The Palmetto State has been an example of how, working together, South Carolina’s leaders have managed to transform the state’s economy over the last several decades. Today’s challenges are as important as ever. South Carolina Sen. Senator Lindsey Graham is right when he says it is “important that we come up with some sustainable policies to turn this country around” as is Senator Jim DeMint who recently said, “the tax code is the number one job killer in America. High rates and tax complexity are robbing Americans of their time and money, and driving jobs overseas.”
It may come as a surprise to some, but Graham and DeMint share one aspect of a strategy for economic recovery with none other than President Obama who, in last year’s State of the Union, called for reform of the tax code for America’s business. Even while the government is divided – with Democrats in control of the White House and the U.S. Senate and the Republicans running the U.S. House of Representatives, we can make progress on corporate tax reform.
It is in America’s best interest to fundamentally rewrite America’s corporate tax code. The current 35 percent U.S. corporate tax rate is among the world’s highest while, at the same time, it is a complicated maze of deductions and credits forcing corporate managers to make decisions based on what is best from a tax standpoint, not always what is best from the standpoint of job creation. That is why, according to the Heritage Foundation, reducing the corporate tax rate to 25 percent would create up to 581,000 jobs annually across the country over the next decade. Other experts agree that the current tax code distorts business decision making; encouraging them to spend money on things that will reduce their tax bill instead of on things that are in the best interests of long-term economic growth.
A flatter, streamlined corporate tax code will make America more competitive, leading to increased economic growth at a time when it is badly needed. This in turn, will help reduce the deficit and put more South Carolinians back to work.
Cutting the corporate tax rate to a more globally competitive rate of 25 percent will help bring new business to the United States and help keep existing businesses here. Such a reduction could be accompanied by putting many of the deductions and credits that distort the marketplace on the table, making the tax code simpler and fairer.
Currently, the code puts the government in the position of picking winners and losers, which may explain why so many stories have appeared during the economic downturn about corporations realizing record profits while paying very few tax dollars. In the mid-1980s, America boasted one of the lowest rates in the industrialized world, which was an important factor in creating 20 million new jobs during that period.
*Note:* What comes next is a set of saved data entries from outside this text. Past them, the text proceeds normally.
Relaxed structures: Fm-3m SrO(100) on Fm-3m BaO(100)

9 cells of SrO(100) on 8 of BaO(100), with [01-1] along [001]; the film is strained by +1.0% and +1.0% in the plane and −0.3% along its normal. The learned potential PET-MAD placed the film on the substrate, for up to three pairs of terminations. DFT then relaxed up to 6 Å on each side of the interface, with the rest of the substrate held and the rest of the film rigid, and the same atoms of each slab alone.

The interface (56 Ba, 119 O and 63 Sr atoms), relaxed in r2SCAN+rVV10:
238
Lattice="7.8013 7.8013 0 -7.8013 7.8013 0 0 0 50.4" pbc="T T F"
Ba -0.001 3.9 7.688
Ba 3.9 3.899 7.688
Ba -3.901 7.8 7.688
Ba -0.001 7.8 7.688
Ba 3.9 7.8 7.688
Ba 7.801 7.8 7.688
Ba 0 11.701 7.688
Ba 3.9 11.701 7.688
O -1.955 5.843 7.826
O 1.946 5.843 7.826
O -5.856 9.743 7.826
O -1.955 9.743 7.826
O 1.945 9.743 7.826
O 5.846 9.743 7.826
O -1.955 13.644 7.826
O 1.946 13.644 7.826
Ba -1.947 1.954 10.418
Ba 1.953 1.954 10.418
O -0.007 3.905 10.36
O 3.893 3.905 10.36
Ba -5.848 5.855 10.418
Ba -1.947 5.855 10.418
Ba 1.953 5.855 10.418
Ba 5.854 5.855 10.418
O -3.908 7.806 10.36
O -0.007 7.806 10.36
O 3.893 7.806 10.36
O 7.794 7.806 10.36
Ba -1.947 9.755 10.418
Ba 1.953 9.755 10.418
O -0.007 11.706 10.36
O 3.893 11.706 10.36
Ba 0 0 13.198
O -1.95 1.95 13.198
O 1.95 1.95 13.198
Ba -3.901 3.901 13.198
Ba 0 3.901 13.198
Ba 3.901 3.901 13.198
O -5.851 5.851 13.198
O -1.95 5.851 13.198
O 1.95 5.851 13.198
O 5.851 5.851 13.198
Ba -3.901 7.801 13.198
Ba 0 7.801 13.198
Ba 3.901 7.801 13.198
O -1.95 9.752 13.198
O 1.95 9.752 13.198
Ba 0 11.702 13.198
O 0 0 15.956
Ba -1.95 1.95 15.956
Ba 1.95 1.95 15.956
O -3.901 3.901 15.956
O 0 3.901 15.956
O 3.901 3.901 15.956
Ba -5.851 5.851 15.956
Ba -1.95 5.851 15.956
Ba 1.95 5.851 15.956
Ba 5.851 5.851 15.956
O -3.901 7.801 15.956
O 0 7.801 15.956
O 3.901 7.801 15.956
Ba -1.95 9.752 15.956
Ba 1.95 9.752 15.956
O 0 11.702 15.956
Ba 0 0 18.714
O -1.95 1.95 18.714
O 1.95 1.95 18.714
Ba -3.901 3.901 18.714
Ba 0 3.901 18.714
Ba 3.901 3.901 18.714
O -5.851 5.851 18.714
O -1.95 5.851 18.714
O 1.95 5.851 18.714
O 5.851 5.851 18.714
Ba -3.901 7.801 18.714
Ba 0 7.801 18.714
Ba 3.901 7.801 18.714
O -1.95 9.752 18.714
O 1.95 9.752 18.714
Ba 0 11.702 18.714
O 0.013 7.823 21.438
Ba -1.955 1.993 21.495
Ba 1.963 1.972 21.49
O 0.007 3.856 21.506
Ba -5.804 5.841 21.487
Ba 5.827 5.836 21.468
Ba -1.921 5.863 21.52
Ba 1.9 5.857 21.507
O -3.944 7.805 21.535
Ba -1.94 9.7 21.497
Ba 1.938 9.72 21.491
O 3.878 11.69 21.545
O 3.952 7.793 21.575
O -3.874 11.715 21.561
O -0.007 11.753 21.589
O -0.013 15.572 21.621
O -1.884 5.892 24.029
O 1.899 5.881 24.049
O -1.963 2.03 24.14
O 1.983 1.995 24.112
O -1.933 9.706 24.064
O 1.937 9.737 24.069
O -5.778 5.848 24.185
Ba -3.933 7.812 24.25
Ba 3.937 7.793 24.198
Ba -3.881 11.7 24.196
Ba -0.005 11.733 24.174
Ba 3.87 11.675 24.233
Ba -0.004 15.573 24.151
Ba 0.009 3.861 24.281
O 5.811 5.836 24.271
Ba 0.016 7.826 24.332
Sr 5.453 5.625 27.209
Sr -2.368 2.955 27.346
Sr -5.046 5.619 27.293
O 0.201 3.034 27.386
Sr 2.781 2.967 27.387
Sr 0.224 5.612 27.416
O -4.959 8.184 27.404
Sr -2.374 8.225 27.414
O 0.201 8.183 27.361
Sr 2.785 8.223 27.438
O 5.392 8.184 27.425
O -2.409 10.834 27.44
O 2.841 10.833 27.421
O 0.2 13.393 27.426
Sr 0.222 0.424 27.493
O -2.415 5.587 27.471
O 2.844 5.589 27.455
Sr 0.22 10.774 27.459
O 0.218 0.415 29.892
O -2.377 2.98 29.89
Sr 0.202 3.025 29.929
O 2.791 2.981 29.885
O -5.013 5.61 29.898
Sr -2.417 5.586 29.893
O 0.217 5.61 29.886
Sr 2.852 5.59 29.898
O 5.426 5.611 29.921
Sr -4.968 8.183 29.922
O -2.377 8.214 29.886
Sr 0.203 8.189 29.941
O 2.791 8.215 29.885
Sr 5.397 8.178 29.914
Sr -2.408 10.842 29.903
O 0.217 10.782 29.886
Sr 2.838 10.835 29.909
Sr 0.196 13.395 29.914
Sr 0.21 0.401 32.469
Sr -2.39 3.002 32.469
O 0.21 3.002 32.469
Sr 2.811 3.001 32.469
Sr -4.991 5.602 32.469
O -2.39 5.602 32.469
Sr 0.21 5.602 32.469
O 2.811 5.602 32.469
Sr 5.411 5.602 32.469
O -4.991 8.202 32.469
Sr -2.39 8.202 32.469
O 0.21 8.202 32.469
Sr 2.811 8.202 32.469
O 5.411 8.202 32.469
O -2.39 10.803 32.469
Sr 0.21 10.803 32.469
O 2.811 10.803 32.469
O 0.21 13.403 32.469
O 0.21 0.401 35.036
O -2.39 3.002 35.036
Sr 0.21 3.002 35.036
O 2.811 3.001 35.036
O -4.991 5.602 35.036
Sr -2.39 5.602 35.036
O 0.21 5.602 35.036
Sr 2.811 5.602 35.036
O 5.411 5.602 35.036
Sr -4.991 8.202 35.036
O -2.39 8.202 35.036
Sr 0.21 8.202 35.036
O 2.811 8.202 35.036
Sr 5.411 8.202 35.036
Sr -2.39 10.803 35.036
O 0.21 10.803 35.036
Sr 2.811 10.803 35.036
Sr 0.21 13.403 35.036
Sr 0.21 0.401 37.603
Sr -2.39 3.002 37.603
O 0.21 3.002 37.603
Sr 2.811 3.001 37.603
Sr -4.991 5.602 37.603
O -2.39 5.602 37.603
Sr 0.21 5.602 37.603
O 2.811 5.602 37.603
Sr 5.411 5.602 37.603
O -4.991 8.202 37.603
Sr -2.39 8.202 37.603
O 0.21 8.202 37.603
Sr 2.811 8.202 37.603
O 5.411 8.202 37.603
O -2.39 10.803 37.603
Sr 0.21 10.803 37.603
O 2.811 10.803 37.603
O 0.21 13.403 37.603
O 0.207 0.399 40.172
O -2.393 2.999 40.172
Sr 0.211 3.002 40.171
O 2.808 2.999 40.172
O -4.994 5.6 40.172
Sr -2.389 5.603 40.171
O 0.207 5.6 40.172
Sr 2.812 5.603 40.171
O 5.408 5.6 40.172
Sr -4.99 8.203 40.171
O -2.393 8.2 40.172
Sr 0.211 8.203 40.171
O 2.808 8.2 40.172
Sr 5.412 8.203 40.171
Sr -2.389 10.804 40.171
O 0.207 10.8 40.172
Sr 2.812 10.804 40.171
Sr 0.211 13.404 40.171
O 0.208 2.993 42.64
O -2.392 5.593 42.64
O 2.809 5.593 42.64
O -4.992 8.194 42.64
O 0.208 8.194 42.64
O 5.409 8.194 42.64
O -2.392 10.794 42.64
O 2.809 10.794 42.64
O 0.208 13.394 42.64
Sr 0.209 0.399 42.704
Sr -2.392 2.999 42.704
Sr 2.809 2.999 42.704
Sr -4.992 5.6 42.704
Sr 0.209 5.6 42.704
Sr 5.41 5.6 42.704
Sr -2.392 8.2 42.704
Sr 2.809 8.2 42.704
Sr 0.209 10.801 42.704

The strained slab of Fm-3m SrO(100) alone (63 O and 63 Sr atoms), relaxed in r2SCAN+rVV10:
126
Lattice="7.8013 7.8013 0 -7.8013 7.8013 0 0 0 28.8" pbc="T T F"
Sr 0.211 0.4 6.745
Sr -2.39 3 6.745
Sr 2.811 3 6.745
Sr -4.99 5.601 6.745
Sr 0.211 5.601 6.745
Sr 5.412 5.601 6.745
Sr -2.39 8.201 6.745
Sr 2.811 8.201 6.745
Sr 0.211 10.801 6.745
O 0.211 2.997 6.801
O -2.39 5.597 6.801
O 2.811 5.597 6.801
O -4.99 8.198 6.801
O 0.211 8.198 6.801
O 5.412 8.198 6.801
O -2.39 10.798 6.801
O 2.811 10.798 6.801
O 0.211 13.399 6.801
O 0.211 0.399 9.25
O -2.39 3 9.25
O 2.811 3 9.25
O -4.99 5.6 9.25
O 0.211 5.6 9.25
O 5.412 5.6 9.25
O -2.39 8.201 9.25
O 2.811 8.201 9.25
O 0.211 10.801 9.25
Sr 0.211 3.001 9.276
Sr -2.389 5.601 9.276
Sr 2.811 5.601 9.276
Sr -4.99 8.201 9.276
Sr 0.211 8.201 9.276
Sr 5.412 8.201 9.276
Sr -2.389 10.802 9.276
Sr 2.812 10.802 9.276
Sr 0.211 13.402 9.276
Sr 0.212 0.401 11.833
Sr -2.389 3.001 11.833
O 0.212 3.001 11.833
Sr 2.812 3.001 11.833
Sr -4.989 5.601 11.833
O -2.389 5.601 11.833
Sr 0.212 5.601 11.833
O 2.812 5.601 11.833
Sr 5.413 5.601 11.833
O -4.989 8.202 11.833
Sr -2.389 8.202 11.833
O 0.212 8.202 11.833
Sr 2.812 8.202 11.833
O 5.413 8.202 11.833
O -2.389 10.802 11.833
Sr 0.212 10.802 11.833
O 2.812 10.802 11.833
O 0.212 13.403 11.833
O 0.212 0.401 14.4
O -2.389 3.001 14.4
Sr 0.212 3.001 14.4
O 2.812 3.001 14.4
O -4.989 5.601 14.4
Sr -2.389 5.601 14.4
O 0.212 5.601 14.4
Sr 2.812 5.601 14.4
O 5.413 5.601 14.4
Sr -4.989 8.202 14.4
O -2.389 8.202 14.4
Sr 0.212 8.202 14.4
O 2.812 8.202 14.4
Sr 5.413 8.202 14.4
Sr -2.389 10.802 14.4
O 0.212 10.802 14.4
Sr 2.812 10.802 14.4
Sr 0.212 13.403 14.4
Sr 0.212 0.401 16.967
Sr -2.389 3.001 16.967
O 0.212 3.001 16.967
Sr 2.812 3.001 16.967
Sr -4.989 5.601 16.967
O -2.389 5.601 16.967
Sr 0.212 5.601 16.967
O 2.812 5.601 16.967
Sr 5.413 5.601 16.967
O -4.989 8.202 16.967
Sr -2.389 8.202 16.967
O 0.212 8.202 16.967
Sr 2.812 8.202 16.967
O 5.413 8.202 16.967
O -2.389 10.802 16.967
Sr 0.212 10.802 16.967
O 2.812 10.802 16.967
O 0.212 13.403 16.967
O 0.209 0.398 19.536
O -2.392 2.999 19.536
Sr 0.213 3.002 19.535
O 2.809 2.999 19.536
O -4.992 5.599 19.536
Sr -2.388 5.602 19.535
O 0.209 5.599 19.536
Sr 2.813 5.602 19.535
O 5.41 5.599 19.536
Sr -4.988 8.203 19.535
O -2.392 8.2 19.536
Sr 0.213 8.203 19.535
O 2.809 8.2 19.536
Sr 5.414 8.203 19.535
Sr -2.388 10.803 19.535
O 0.209 10.8 19.536
Sr 2.813 10.803 19.535
Sr 0.213 13.404 19.535
O 0.21 2.992 22.004
O -2.39 5.593 22.004
O 2.811 5.593 22.004
O -4.991 8.193 22.004
O 0.21 8.193 22.004
O 5.411 8.193 22.004
O -2.39 10.793 22.004
O 2.811 10.793 22.004
O 0.21 13.394 22.004
Sr 0.21 0.398 22.068
Sr -2.39 2.999 22.068
Sr 2.811 2.999 22.068
Sr -4.991 5.599 22.068
Sr 0.21 5.599 22.068
Sr 5.411 5.599 22.068
Sr -2.39 8.2 22.068
Sr 2.811 8.2 22.068
Sr 0.21 10.8 22.068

In the intervening decades international competitors raced to lower their corporate tax rates, leaving us with the second highest rate in the world. By lowering the corporate tax rate to something close to the Organization for Economic Cooperation and Development (OECD) average of 25%, the U.S. economy would again be able to grow in a healthy manner, producing plenty of good jobs at good wages. The Journal of Public Economics found that by reducing the corporate tax rate 10 percentage points, economic growth would increase by one to two percent. A study released by the Milken Institute concluded that lowering the rate to 25 percent would boost gross domestic product by an additional 2.2 percent and increase employment by 2.13 million workers.
Our international competitors have taken these facts to heart and have lowered their tax rates with much success. Already, many members of the OECD are implementing or preparing for another round of cuts, including two of our closest trading partners, Canada and Great Britain. If we are to remain competitive with our nation’s major trading partners we need to reform the tax code, making it fairer and simpler and improving the prospects of growth and jobs in the U.S. economy.
Elaine Kamarck, advisor to President Bill Clinton and Vice President Al Gore, and James P. Pinkerton, a White House domestic policy adviser to Presidents Ronald Reagan and George H.W. Bush, are co-chairs of The RATE Coalition, a bipartisan group advocating for corporate tax simplification and rate reduction.